## Problem details
I need the lines below from the one with "12.0 Å³ per atom." down to the one with "We ran HSE12" reproduced exactly, both ends included, and nothing else.

*** Data provided ***

{"formula": "KBaHgBi", "sg": "F-43m, No. 216", "xc": "WC", "cell volume per atom [Å3/atom]": 36}
{"formula": "h-BN", "case": "-3.6% uniaxial strain along [1-100]", "measured": "unstrained BN (P63/mmc): volume = 9.04 Å³/atom (diffraction)", "xc": "r2SCAN+rVV10", "cell volume per atom [Å3/atom]": 9}
{"formula": "HfPd3", "sg": "Pm-3m, No. 221", "measured": "HfPd3 (P63/mmc): volume = 15.57 Å³/atom (diffraction)", "xc": "r2SCAN meta-GGA", "cell volume per atom [Å3/atom]": 16}
{"formula": "B1 InP", "case": "-1% biaxial strain in the (001) plane", "measured": "unstrained InP (F-43m): volume = 25.41 Å³/atom (diffraction)", "xc": "r2SCAN-L", "cell volume per atom [Å3/atom]": 21}
{"formula": "YCu2BiO2Se2", "sg": "Cmm2, No. 35", "case": "at 15 GPa", "xc": "r2SCAN meta-GGA", "cell volume per atom [Å3/atom]": 15}
{"formula": "Nb7Co6 μ phase", "xc": "PET-OMAD-S (machine-learned potential)", "cell volume per atom [Å3/atom]": 14}
{"formula": "FeIr3", "sg": "I4/mmm, No. 139", "xc": "r2SCAN meta-GGA", "cell volume per atom [Å3/atom]": 14}
{"formula": "ZrNbVN3", "sg": "Imm2, No. 44", "case": "-1.6% biaxial strain in the (001) plane", "xc": "MACE-MPA-0 (machine-learned potential)", "cell volume per atom [Å3/atom]": 11}
{"formula": "Fe2Pt3Ni2", "sg": "Cm, No. 8", "case": "-3% biaxial strain in the (010) plane", "xc": "DFT (PBEsol)", "cell volume per atom [Å3/atom]": 13}
{"formula": "ordered Hg0.125Cd0.375Zn0.5Te", "sg": "R3m, No. 160", "xc": "Stillinger-Weber (force field)", "cell volume per atom [Å3/atom]": 31}
{"formula": "Ba2SnTiO6", "sg": "Fm-3m", "xc": "MACE-MPA-0 (machine-learned potential)", "cell volume per atom [Å3/atom]": 14}
{"formula": "ordered In0.8Ga0.2Sb", "sg": "I-4, No. 82", "xc": "PET-OMat-S (machine-learned potential)", "cell volume per atom [Å3/atom]": 35}
{"formula": "Sr2Cu3GaSn4", "sg": "P-4m2, No. 115", "xc": "PET-MAD-S 1.6 (machine-learned potential)", "cell volume per atom [Å3/atom]": 23}
{"formula": "PtRh5Al6", "sg": "Cmmm", "xc": "PET-OMat-S (machine-learned potential)", "cell volume per atom [Å3/atom]": 14}
{"formula": "PbZnSeTe", "sg": "P2/m, No. 10", "xc": "r2SCAN meta-GGA", "cell volume per atom [Å3/atom]": 26}
{"formula": "Li2CdSiTe4", "sg": "I-42m, No. 121", "xc": "DFT (PBEsol)", "cell volume per atom [Å3/atom]": 30}
{"formula": "Ba3Mn2O7", "sg": "Imm2, No. 44", "xc": "r2SCAN meta-GGA", "cell volume per atom [Å3/atom]": 14}
{"formula": "ordered ZnGeP0.5As1.5", "sg": "P1, No. 1", "case": "+2% uniaxial strain along [100]", "xc": "DFT (PBEsol)", "cell volume per atom [Å3/atom]": 22}
{"formula": "Cl", "sg": "I4/m, No. 87", "measured": "Cl (Cmce): volume = 27.89 Å³/atom (55 K, diffraction)", "xc": "rev-vdW-DF2", "cell volume per atom [Å3/atom]": 30}
{"formula": "Bi7PS12", "sg": "Pm, No. 6", "xc": "r2SCAN+D3(BJ)", "cell volume per atom [Å3/atom]": 25}
{"formula": "In2Mg2O5", "sg": "P-3m1, No. 164", "xc": "rev-vdW-DF2", "cell volume per atom [Å3/atom]": 12}
{"formula": "Mn2Ga2Si", "sg": "P-3m1, No. 164", "case": "-3% biaxial strain in the (0001) plane", "xc": "r2SCAN meta-GGA", "remark": "doubtful", "cell volume per atom [Å3/atom]": 14}
{"formula": "AuCu3-type YPt3", "measured": "volume = 16.93 Å³/atom (diffraction)", "xc": "rev-vdW-DF2", "cell volume per atom [Å3/atom]": 17}
{"formula": "TiPdGe", "sg": "Pnma, No. 62", "case": "+1% uniaxial strain along [001]", "measured": "unstrained TiPdGe (P-62m): volume = 15.52 Å³/atom (293 K, diffraction)", "xc": "DFT (PBEsol)", "cell volume per atom [Å3/atom]": 15}
{"formula": "SrCaMgAl7", "sg": "P-4m2", "case": "at 6 GPa", "xc": "DFT (PBEsol)", "cell volume per atom [Å3/atom]": 20}
{"formula": "Al3SbAs2", "sg": "P-3m1, No. 164", "case": "P-3m1 order with 17% unlike pairs", "xc": "r2SCAN meta-GGA", "cell volume per atom [Å3/atom]": 20}
{"formula": "HfMoW2Si4", "sg": "Pmmm", "xc": "r2SCAN meta-GGA", "cell volume per atom [Å3/atom]": 15}
{"formula": "HgZn6Te7", "sg": "R3m, No. 160", "xc": "MACE-MPA-0 (machine-learned potential)", "cell volume per atom [Å3/atom]": 31}
{"formula": "CCl2F2", "sg": "Fdd2", "xc": "rev-vdW-DF2", "cell volume per atom [Å3/atom]": 19}
{"formula": "BeHg4Se3S2", "sg": "Imm2, No. 44", "xc": "r2SCAN meta-GGA", "cell volume per atom [Å3/atom]": 25}
{"formula": "Mn2Co21B6", "sg": "Fm-3m, No. 225", "case": "at 1.5 GPa", "xc": "DFT (PBEsol)", "cell volume per atom [Å3/atom]": 9}
{"formula": "ZrTi5C4", "sg": "P3m1", "xc": "PET-OMAD-S (machine-learned potential)", "cell volume per atom [Å3/atom]": 13}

Computed values

When ordered Zr$_{0.5}$Ti$_{0.5}$TaN$_{2}$ (Pmm2, orthorhombic) (under biaxial strain of -1% in the (001) plane) is calculated with r²SCAN, the density of states within about 0.2 eV of the Fermi level is 0.341 states/eV per atom, the energy relative to the unstrained cell is 4.699 meV/atom and the mean in-plane stress, positive in tension is -6.902 GPa.

When SeO$_{2}$ (C2/c, monoclinic) is calculated with r²SCAN+D3(BJ), the formation energy is -0.68 eV per atom. In the lab, SeO2 (P42/mbc) shows a formation enthalpy of -230.1 kJ/mol (298 K).

We ran mBEEF on Hf4Si2GeZn (P-6m2) and found that its formation energy is -0.30 eV per atom.

We ran OFR2 on AuAgPd2In (R3m) and found that its formation energy is -0.08 eV per atom.

We ran PBEsol+SOC on beta-FeB and found that its density of states within about 0.4 eV of the Fermi level is 0.809 states/eV per atom, its largest spin moment on one atom is 1.180 μB and its largest orbital moment on one atom, in size is 0.025 μB. When it is measured, the ordered moment is 1.1 μB (for Fe, 4 K, magnetisation).

When VSn$_{2}$Al$_{3}$Ca$_{3}$O$_{14}$ (P321, trigonal) is calculated with PET-OMAD-S+D3(BJ) (machine-learned potential), the volume is 12.0 Å³ per atom.

When HfTl$_{2}$Br$_{5}$I (I4mm, tetragonal) is calculated with HSE, the computed smallest direct gap is 3.693 eV and the median energy of the optical transitions is 7.002 eV.

When ordered Mg$_{1.5}$Zn$_{0.5}$SnO$_{3}$ (P4mm, tetragonal) (P = 3 GPa) is calculated with DD-r²SCANH, the computed smallest direct gap is 3.165 eV.

When C$_{10}$H$_{6}$Cl$_{2}$N$_{2}$S$_{2}$ (P$\bar{1}$, triclinic) (P = 1 GPa) is calculated with DD-RSH-CAM, the computed smallest direct gap is 4.624 eV.

We ran r²SCAN on Al$_{2}$TiLa$_{3}$O$_{9}$ (P$\bar{3}$m1, trigonal) and found that its density of states within about 0.4 eV of the Fermi level is 0.234 states/eV per atom, its spin polarisation near the Fermi level is 81.45 % and its largest spin moment on one atom is 0.705 μB.

We ran HSE12 on Ta2Nb2Ir5 (Immm) and found that its volume is 15.6 Å³ per atom.

We ran r²SCAN on Mo$_{2}$Y$_{2}$O$_{7}$ pyrochlore (under biaxial strain of +2% in the (001) plane, other dimensions fixed) and found that its density of states within about 0.4 eV of the Fermi level is 0.229 states/eV per atom, its spin polarisation near the Fermi level is 99.99 %, its largest spin moment on one atom is 1.776 μB, its energy relative to the unstrained cell is 13.06 meV/atom and its mean in-plane stress, positive in tension is 8.561 GPa.

We ran GGA-PBEsol on Fe4CoMn3B4 (Amm2) and found that its formation energy is -0.39 eV per atom.

When AuPdHf (I4mm, tetragonal) is calculated with PBEsol+SOC, the computed band gap is 0.00 eV.

When C16H4Br4N4 (P-1) (+3.6% biaxial strain in the (100) plane, other dimensions held) is calculated with rVV10 (remark: doubtful), the mean electron effective mass is 2.85 electron masses.

We ran AM05 on ordered Cd$_{0.25}$Mg$_{0.5}$Zn$_{0.25}$S (P3m1, trigonal) and found that its elastic constant C13 is 42.45 GPa, its elastic constant C33 is 100.9 GPa, its elastic constant C44 is 17.63 GPa, its Poisson's ratio (Hill average) is 0.349, its longitudinal speed of sound in a polycrystal is 5.160 km/s and its transverse speed of sound in a polycrystal is 2.485 km/s.

We ran r²SCAN on Cu2SnAs2 (I-42d) and found that its reflectance at 589 nm is 52.15 %, its refractive index at 589 nm is 4.818, its extinction coefficient at 589 nm is 2.534, its refractive index at 193 nm is 1.332 and its extinction coefficient at 193 nm is 2.483.

When MnCdS$_{2}$ (Cm, monoclinic) is calculated with GGA-PBEsol, the lattice constant a is 6.829 Å, the lattice constant b is 4.008 Å, the lattice constant c is 6.909 Å, the density is 4.305 g/cm³, the mean distance to the nearest neighbour is 2.391 Å and the β of the conventional cell is 109.2 °.

We ran SevenNet-l3i5 (machine-learned potential) on ordered Ta$_{0.8}$Nb$_{0.2}$Mo (P4/mmm, tetragonal) and found that its formation energy is -0.22 eV per atom.

We ran r²SCAN+rVV10 on Al$_{2}$InZr (P4/mmm, tetragonal) (remark: doubtful: it includes the strain energy of another functional's geometry) and found that its formation energy is -0.38 eV per atom.

We ran GAM on SnCrSrCdO$_{6}$ (F$\bar{4}$3m, cubic) and found that its formation energy is -1.46 eV per atom.

When SnCo$_{2}$Fe (P4/mmm, tetragonal) (under biaxial strain of +1.6% in the (001) plane, other dimensions fixed) is calculated with DFT-LDA, the net magnetic moment is 1.31 μB per atom. Experimentally, SnCo2Fe (Fm-3m) has a saturation moment per atom of 1.295 μB (film, 5 K, magnetometry).

When Ni$_{2}$Nb (P6$_{3}$/mmc, hexagonal) (under biaxial strain of -3% in the (0001) plane) is calculated with r²SCAN, the lattice constant a is 4.618 Å, the lattice constant c is 7.929 Å, the density is 9.538 g/cm³, the mean distance to the nearest neighbour is 2.447 Å, the shortest distance from Ni to its first shell of neighbours is 2.293 Å and the longest distance from Ni to its first shell of neighbours is 2.394 Å.

When ZnTe (R$\bar{3}$m, rhombohedral) is calculated with HSE06+D3(BJ) (remark: doubtful), the mean electron effective mass is 0.20 electron masses. In experiments on ZnTe (F-43m), the electron mass is 0.12 m_e (average weighted mass).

*** End of Data provided ***

## Answer box
When VSn$_{2}$Al$_{3}$Ca$_{3}$O$_{14}$ (P321, trigonal) is calculated with PET-OMAD-S+D3(BJ) (machine-learned potential), the volume is 12.0 Å³ per atom.

When HfTl$_{2}$Br$_{5}$I (I4mm, tetragonal) is calculated with HSE, the computed smallest direct gap is 3.693 eV and the median energy of the optical transitions is 7.002 eV.

When ordered Mg$_{1.5}$Zn$_{0.5}$SnO$_{3}$ (P4mm, tetragonal) (P = 3 GPa) is calculated with DD-r²SCANH, the computed smallest direct gap is 3.165 eV.

When C$_{10}$H$_{6}$Cl$_{2}$N$_{2}$S$_{2}$ (P$\bar{1}$, triclinic) (P = 1 GPa) is calculated with DD-RSH-CAM, the computed smallest direct gap is 4.624 eV.

We ran r²SCAN on Al$_{2}$TiLa$_{3}$O$_{9}$ (P$\bar{3}$m1, trigonal) and found that its density of states within about 0.4 eV of the Fermi level is 0.234 states/eV per atom, its spin polarisation near the Fermi level is 81.45 % and its largest spin moment on one atom is 0.705 μB.

We ran HSE12 on Ta2Nb2Ir5 (Immm) and found that its volume is 15.6 Å³ per atom.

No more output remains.